• [PROBLEM DESCRIPTION] Would you please write out each entry that follows, exactly as written?

• [LISTED ENTRIES]
=== Section Start ===

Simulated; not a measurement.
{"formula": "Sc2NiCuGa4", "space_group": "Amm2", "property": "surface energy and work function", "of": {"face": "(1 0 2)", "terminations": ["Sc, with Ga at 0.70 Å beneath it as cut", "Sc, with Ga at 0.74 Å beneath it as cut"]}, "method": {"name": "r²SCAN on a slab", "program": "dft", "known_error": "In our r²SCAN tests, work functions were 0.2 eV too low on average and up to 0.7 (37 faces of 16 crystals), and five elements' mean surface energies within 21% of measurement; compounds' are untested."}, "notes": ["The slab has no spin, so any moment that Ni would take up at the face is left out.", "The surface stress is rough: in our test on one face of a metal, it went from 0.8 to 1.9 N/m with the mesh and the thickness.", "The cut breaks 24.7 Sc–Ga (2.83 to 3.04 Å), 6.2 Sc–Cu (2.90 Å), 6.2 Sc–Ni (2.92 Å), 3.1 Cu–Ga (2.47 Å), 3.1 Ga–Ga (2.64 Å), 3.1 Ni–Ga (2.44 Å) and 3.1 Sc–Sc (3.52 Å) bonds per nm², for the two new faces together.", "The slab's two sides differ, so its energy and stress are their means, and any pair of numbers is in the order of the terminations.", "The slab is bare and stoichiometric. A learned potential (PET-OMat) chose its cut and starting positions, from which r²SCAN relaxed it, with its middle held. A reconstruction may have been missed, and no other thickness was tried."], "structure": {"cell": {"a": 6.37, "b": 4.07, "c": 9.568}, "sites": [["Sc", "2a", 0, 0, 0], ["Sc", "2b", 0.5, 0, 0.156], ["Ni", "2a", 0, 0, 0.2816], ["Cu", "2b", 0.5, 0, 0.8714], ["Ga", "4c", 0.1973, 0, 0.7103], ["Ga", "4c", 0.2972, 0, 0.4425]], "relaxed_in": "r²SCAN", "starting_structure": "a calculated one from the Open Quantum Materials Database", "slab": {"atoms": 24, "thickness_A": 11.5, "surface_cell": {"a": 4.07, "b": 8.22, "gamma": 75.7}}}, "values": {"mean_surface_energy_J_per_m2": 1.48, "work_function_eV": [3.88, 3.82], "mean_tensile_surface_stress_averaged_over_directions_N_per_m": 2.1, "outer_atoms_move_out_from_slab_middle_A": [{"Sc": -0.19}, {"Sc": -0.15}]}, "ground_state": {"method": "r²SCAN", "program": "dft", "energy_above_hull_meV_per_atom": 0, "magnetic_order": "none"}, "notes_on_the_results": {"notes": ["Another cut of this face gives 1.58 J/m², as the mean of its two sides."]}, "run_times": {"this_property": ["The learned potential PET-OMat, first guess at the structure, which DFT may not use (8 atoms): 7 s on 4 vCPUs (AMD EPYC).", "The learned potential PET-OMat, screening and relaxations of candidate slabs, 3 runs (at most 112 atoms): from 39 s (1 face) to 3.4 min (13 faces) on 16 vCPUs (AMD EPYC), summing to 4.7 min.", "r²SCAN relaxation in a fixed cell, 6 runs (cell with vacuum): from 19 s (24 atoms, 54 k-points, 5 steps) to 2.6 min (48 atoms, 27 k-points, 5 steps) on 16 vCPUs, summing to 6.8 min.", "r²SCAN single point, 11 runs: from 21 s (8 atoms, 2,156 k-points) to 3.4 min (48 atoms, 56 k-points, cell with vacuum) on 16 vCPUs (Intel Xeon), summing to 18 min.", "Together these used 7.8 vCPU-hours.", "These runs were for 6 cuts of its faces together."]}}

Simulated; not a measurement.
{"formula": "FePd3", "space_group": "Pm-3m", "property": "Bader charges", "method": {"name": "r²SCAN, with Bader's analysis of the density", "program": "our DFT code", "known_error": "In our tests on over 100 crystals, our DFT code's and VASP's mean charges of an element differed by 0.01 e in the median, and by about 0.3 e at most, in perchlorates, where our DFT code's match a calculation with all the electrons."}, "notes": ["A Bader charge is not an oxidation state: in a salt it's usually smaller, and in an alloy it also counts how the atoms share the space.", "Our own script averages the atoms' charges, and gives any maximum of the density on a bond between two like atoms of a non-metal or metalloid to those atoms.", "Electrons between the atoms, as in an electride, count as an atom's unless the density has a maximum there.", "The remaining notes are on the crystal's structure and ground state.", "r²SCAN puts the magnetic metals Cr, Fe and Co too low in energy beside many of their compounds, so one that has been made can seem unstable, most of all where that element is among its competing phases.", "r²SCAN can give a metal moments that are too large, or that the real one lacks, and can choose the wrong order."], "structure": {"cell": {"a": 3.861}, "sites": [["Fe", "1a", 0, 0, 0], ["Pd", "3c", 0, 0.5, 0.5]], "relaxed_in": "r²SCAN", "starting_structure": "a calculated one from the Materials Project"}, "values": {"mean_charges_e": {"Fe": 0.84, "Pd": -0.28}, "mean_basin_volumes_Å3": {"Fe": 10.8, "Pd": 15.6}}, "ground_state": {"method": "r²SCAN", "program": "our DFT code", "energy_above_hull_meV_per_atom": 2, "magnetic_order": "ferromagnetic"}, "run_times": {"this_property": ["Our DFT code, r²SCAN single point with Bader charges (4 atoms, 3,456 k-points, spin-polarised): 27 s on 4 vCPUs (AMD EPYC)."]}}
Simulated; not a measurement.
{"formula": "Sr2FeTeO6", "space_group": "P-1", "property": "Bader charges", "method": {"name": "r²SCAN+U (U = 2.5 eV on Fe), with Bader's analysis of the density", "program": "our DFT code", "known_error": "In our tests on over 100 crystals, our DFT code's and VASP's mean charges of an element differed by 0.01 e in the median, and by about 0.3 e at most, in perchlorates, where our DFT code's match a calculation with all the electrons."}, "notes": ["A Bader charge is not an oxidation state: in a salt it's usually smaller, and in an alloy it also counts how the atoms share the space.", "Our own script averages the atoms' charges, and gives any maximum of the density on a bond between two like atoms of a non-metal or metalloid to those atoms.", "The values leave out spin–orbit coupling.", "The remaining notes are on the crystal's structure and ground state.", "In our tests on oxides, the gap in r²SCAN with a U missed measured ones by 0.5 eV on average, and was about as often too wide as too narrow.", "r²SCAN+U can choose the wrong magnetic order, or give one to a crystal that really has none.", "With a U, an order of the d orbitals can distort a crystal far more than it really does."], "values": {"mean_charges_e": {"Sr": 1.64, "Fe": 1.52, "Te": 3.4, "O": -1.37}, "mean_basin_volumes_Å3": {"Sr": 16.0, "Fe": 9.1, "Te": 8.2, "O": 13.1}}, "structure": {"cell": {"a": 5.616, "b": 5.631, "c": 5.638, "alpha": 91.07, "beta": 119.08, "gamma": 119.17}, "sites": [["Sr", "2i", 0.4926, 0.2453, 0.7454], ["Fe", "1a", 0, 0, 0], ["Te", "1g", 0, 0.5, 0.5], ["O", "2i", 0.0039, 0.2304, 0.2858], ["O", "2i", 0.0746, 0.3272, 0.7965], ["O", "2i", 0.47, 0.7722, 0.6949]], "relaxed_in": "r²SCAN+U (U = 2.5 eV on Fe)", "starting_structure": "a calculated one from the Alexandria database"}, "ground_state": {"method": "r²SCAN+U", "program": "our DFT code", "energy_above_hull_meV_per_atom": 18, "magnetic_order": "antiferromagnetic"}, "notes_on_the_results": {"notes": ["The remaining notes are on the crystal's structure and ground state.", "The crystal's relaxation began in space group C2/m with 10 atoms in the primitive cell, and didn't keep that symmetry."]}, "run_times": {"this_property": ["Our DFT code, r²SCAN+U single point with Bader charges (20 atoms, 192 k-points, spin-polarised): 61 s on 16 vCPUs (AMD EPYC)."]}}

=== Section End ===

• [WRITTEN ANSWER]
Simulated; not a measurement.
{"formula": "Sc2NiCuGa4", "space_group": "Amm2", "property": "surface energy and work function", "of": {"face": "(1 0 2)", "terminations": ["Sc, with Ga at 0.70 Å beneath it as cut", "Sc, with Ga at 0.74 Å beneath it as cut"]}, "method": {"name": "r²SCAN on a slab", "program": "dft", "known_error": "In our r²SCAN tests, work functions were 0.2 eV too low on average and up to 0.7 (37 faces of 16 crystals), and five elements' mean surface energies within 21% of measurement; compounds' are untested."}, "notes": ["The slab has no spin, so any moment that Ni would take up at the face is left out.", "The surface stress is rough: in our test on one face of a metal, it went from 0.8 to 1.9 N/m with the mesh and the thickness.", "The cut breaks 24.7 Sc–Ga (2.83 to 3.04 Å), 6.2 Sc–Cu (2.90 Å), 6.2 Sc–Ni (2.92 Å), 3.1 Cu–Ga (2.47 Å), 3.1 Ga–Ga (2.64 Å), 3.1 Ni–Ga (2.44 Å) and 3.1 Sc–Sc (3.52 Å) bonds per nm², for the two new faces together.", "The slab's two sides differ, so its energy and stress are their means, and any pair of numbers is in the order of the terminations.", "The slab is bare and stoichiometric. A learned potential (PET-OMat) chose its cut and starting positions, from which r²SCAN relaxed it, with its middle held. A reconstruction may have been missed, and no other thickness was tried."], "structure": {"cell": {"a": 6.37, "b": 4.07, "c": 9.568}, "sites": [["Sc", "2a", 0, 0, 0], ["Sc", "2b", 0.5, 0, 0.156], ["Ni", "2a", 0, 0, 0.2816], ["Cu", "2b", 0.5, 0, 0.8714], ["Ga", "4c", 0.1973, 0, 0.7103], ["Ga", "4c", 0.2972, 0, 0.4425]], "relaxed_in": "r²SCAN", "starting_structure": "a calculated one from the Open Quantum Materials Database", "slab": {"atoms": 24, "thickness_A": 11.5, "surface_cell": {"a": 4.07, "b": 8.22, "gamma": 75.7}}}, "values": {"mean_surface_energy_J_per_m2": 1.48, "work_function_eV": [3.88, 3.82], "mean_tensile_surface_stress_averaged_over_directions_N_per_m": 2.1, "outer_atoms_move_out_from_slab_middle_A": [{"Sc": -0.19}, {"Sc": -0.15}]}, "ground_state": {"method": "r²SCAN", "program": "dft", "energy_above_hull_meV_per_atom": 0, "magnetic_order": "none"}, "notes_on_the_results": {"notes": ["Another cut of this face gives 1.58 J/m², as the mean of its two sides."]}, "run_times": {"this_property": ["The learned potential PET-OMat, first guess at the structure, which DFT may not use (8 atoms): 7 s on 4 vCPUs (AMD EPYC).", "The learned potential PET-OMat, screening and relaxations of candidate slabs, 3 runs (at most 112 atoms): from 39 s (1 face) to 3.4 min (13 faces) on 16 vCPUs (AMD EPYC), summing to 4.7 min.", "r²SCAN relaxation in a fixed cell, 6 runs (cell with vacuum): from 19 s (24 atoms, 54 k-points, 5 steps) to 2.6 min (48 atoms, 27 k-points, 5 steps) on 16 vCPUs, summing to 6.8 min.", "r²SCAN single point, 11 runs: from 21 s (8 atoms, 2,156 k-points) to 3.4 min (48 atoms, 56 k-points, cell with vacuum) on 16 vCPUs (Intel Xeon), summing to 18 min.", "Together these used 7.8 vCPU-hours.", "These runs were for 6 cuts of its faces together."]}}

Simulated; not a measurement.
{"formula": "FePd3", "space_group": "Pm-3m", "property": "Bader charges", "method": {"name": "r²SCAN, with Bader's analysis of the density", "program": "our DFT code", "known_error": "In our tests on over 100 crystals, our DFT code's and VASP's mean charges of an element differed by 0.01 e in the median, and by about 0.3 e at most, in perchlorates, where our DFT code's match a calculation with all the electrons."}, "notes": ["A Bader charge is not an oxidation state: in a salt it's usually smaller, and in an alloy it also counts how the atoms share the space.", "Our own script averages the atoms' charges, and gives any maximum of the density on a bond between two like atoms of a non-metal or metalloid to those atoms.", "Electrons between the atoms, as in an electride, count as an atom's unless the density has a maximum there.", "The remaining notes are on the crystal's structure and ground state.", "r²SCAN puts the magnetic metals Cr, Fe and Co too low in energy beside many of their compounds, so one that has been made can seem unstable, most of all where that element is among its competing phases.", "r²SCAN can give a metal moments that are too large, or that the real one lacks, and can choose the wrong order."], "structure": {"cell": {"a": 3.861}, "sites": [["Fe", "1a", 0, 0, 0], ["Pd", "3c", 0, 0.5, 0.5]], "relaxed_in": "r²SCAN", "starting_structure": "a calculated one from the Materials Project"}, "values": {"mean_charges_e": {"Fe": 0.84, "Pd": -0.28}, "mean_basin_volumes_Å3": {"Fe": 10.8, "Pd": 15.6}}, "ground_state": {"method": "r²SCAN", "program": "our DFT code", "energy_above_hull_meV_per_atom": 2, "magnetic_order": "ferromagnetic"}, "run_times": {"this_property": ["Our DFT code, r²SCAN single point with Bader charges (4 atoms, 3,456 k-points, spin-polarised): 27 s on 4 vCPUs (AMD EPYC)."]}}
Simulated; not a measurement.
{"formula": "Sr2FeTeO6", "space_group": "P-1", "property": "Bader charges", "method": {"name": "r²SCAN+U (U = 2.5 eV on Fe), with Bader's analysis of the density", "program": "our DFT code", "known_error": "In our tests on over 100 crystals, our DFT code's and VASP's mean charges of an element differed by 0.01 e in the median, and by about 0.3 e at most, in perchlorates, where our DFT code's match a calculation with all the electrons."}, "notes": ["A Bader charge is not an oxidation state: in a salt it's usually smaller, and in an alloy it also counts how the atoms share the space.", "Our own script averages the atoms' charges, and gives any maximum of the density on a bond between two like atoms of a non-metal or metalloid to those atoms.", "The values leave out spin–orbit coupling.", "The remaining notes are on the crystal's structure and ground state.", "In our tests on oxides, the gap in r²SCAN with a U missed measured ones by 0.5 eV on average, and was about as often too wide as too narrow.", "r²SCAN+U can choose the wrong magnetic order, or give one to a crystal that really has none.", "With a U, an order of the d orbitals can distort a crystal far more than it really does."], "values": {"mean_charges_e": {"Sr": 1.64, "Fe": 1.52, "Te": 3.4, "O": -1.37}, "mean_basin_volumes_Å3": {"Sr": 16.0, "Fe": 9.1, "Te": 8.2, "O": 13.1}}, "structure": {"cell": {"a": 5.616, "b": 5.631, "c": 5.638, "alpha": 91.07, "beta": 119.08, "gamma": 119.17}, "sites": [["Sr", "2i", 0.4926, 0.2453, 0.7454], ["Fe", "1a", 0, 0, 0], ["Te", "1g", 0, 0.5, 0.5], ["O", "2i", 0.0039, 0.2304, 0.2858], ["O", "2i", 0.0746, 0.3272, 0.7965], ["O", "2i", 0.47, 0.7722, 0.6949]], "relaxed_in": "r²SCAN+U (U = 2.5 eV on Fe)", "starting_structure": "a calculated one from the Alexandria database"}, "ground_state": {"method": "r²SCAN+U", "program": "our DFT code", "energy_above_hull_meV_per_atom": 18, "magnetic_order": "antiferromagnetic"}, "notes_on_the_results": {"notes": ["The remaining notes are on the crystal's structure and ground state.", "The crystal's relaxation began in space group C2/m with 10 atoms in the primitive cell, and didn't keep that symmetry."]}, "run_times": {"this_property": ["Our DFT code, r²SCAN+U single point with Bader charges (20 atoms, 192 k-points, spin-polarised): 61 s on 16 vCPUs (AMD EPYC)."]}}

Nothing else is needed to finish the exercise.